Mozart: naughty or nice?

From what we are told about Wolfgang, I don’t expect that Santa was a regular visitor at the Mozart household.

The popular view, reinforced by the movie Amadeus, is of an impetuous child and a rebellious adult who often lost favour with his patrons.  More recently this has been re-examined as genius myth and its also been suggested that his reported behaviour may be evidence of Tourettes or other behavioural disorders.  Either way, perhaps we should be more charitable to his memory – and musical genius he certainly was.

Whatever the reality, we do know that Mozart was struggling with alternate visions of the afterlife in the final days leading up to his death as he wrote the Requiem Mass.
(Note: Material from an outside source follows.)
Calculations on an O atom (bonded to 1 In and 2 Ga at 1.88 to 2.10 Å) in a-InGaZnO₄ (low density, 5.24 g/cc) (quenched structure 5, no defects) with HSE06 on r2SCAN geometries (remark: such values missed their lab check; a learned potential made the glass) yield a ¹⁷O C_Q of 3.13 MHz.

In the Confutatis (which we rehearsed this week) Mozart paints his contrasting pictures of Heaven and Hell.


The furious canon of Tenors and Basses shows just how bad it can get

Confutatis maledictis, flammis acribus addictis,
the accused are confounded, and doomed to flames of woe,


In reply, the ever angelic Sopranos and Altos plead for a cherubic heaven

voca me cum benedictus.
call me among the blessed.


And we all join Mozart’s final prayer for salvation

I kneel with submissive heart,
my contrition is like ashes,
help me in my final condition.

The Confutatis is believed to be the last full number which Mozart penned before his death (There is no evidence he got beyond the opening bars of the Lacrimosa).

Naughty or nice? Mozart’s exceptional musical legacy lives on and seems likely to be enjoyed for an eternity.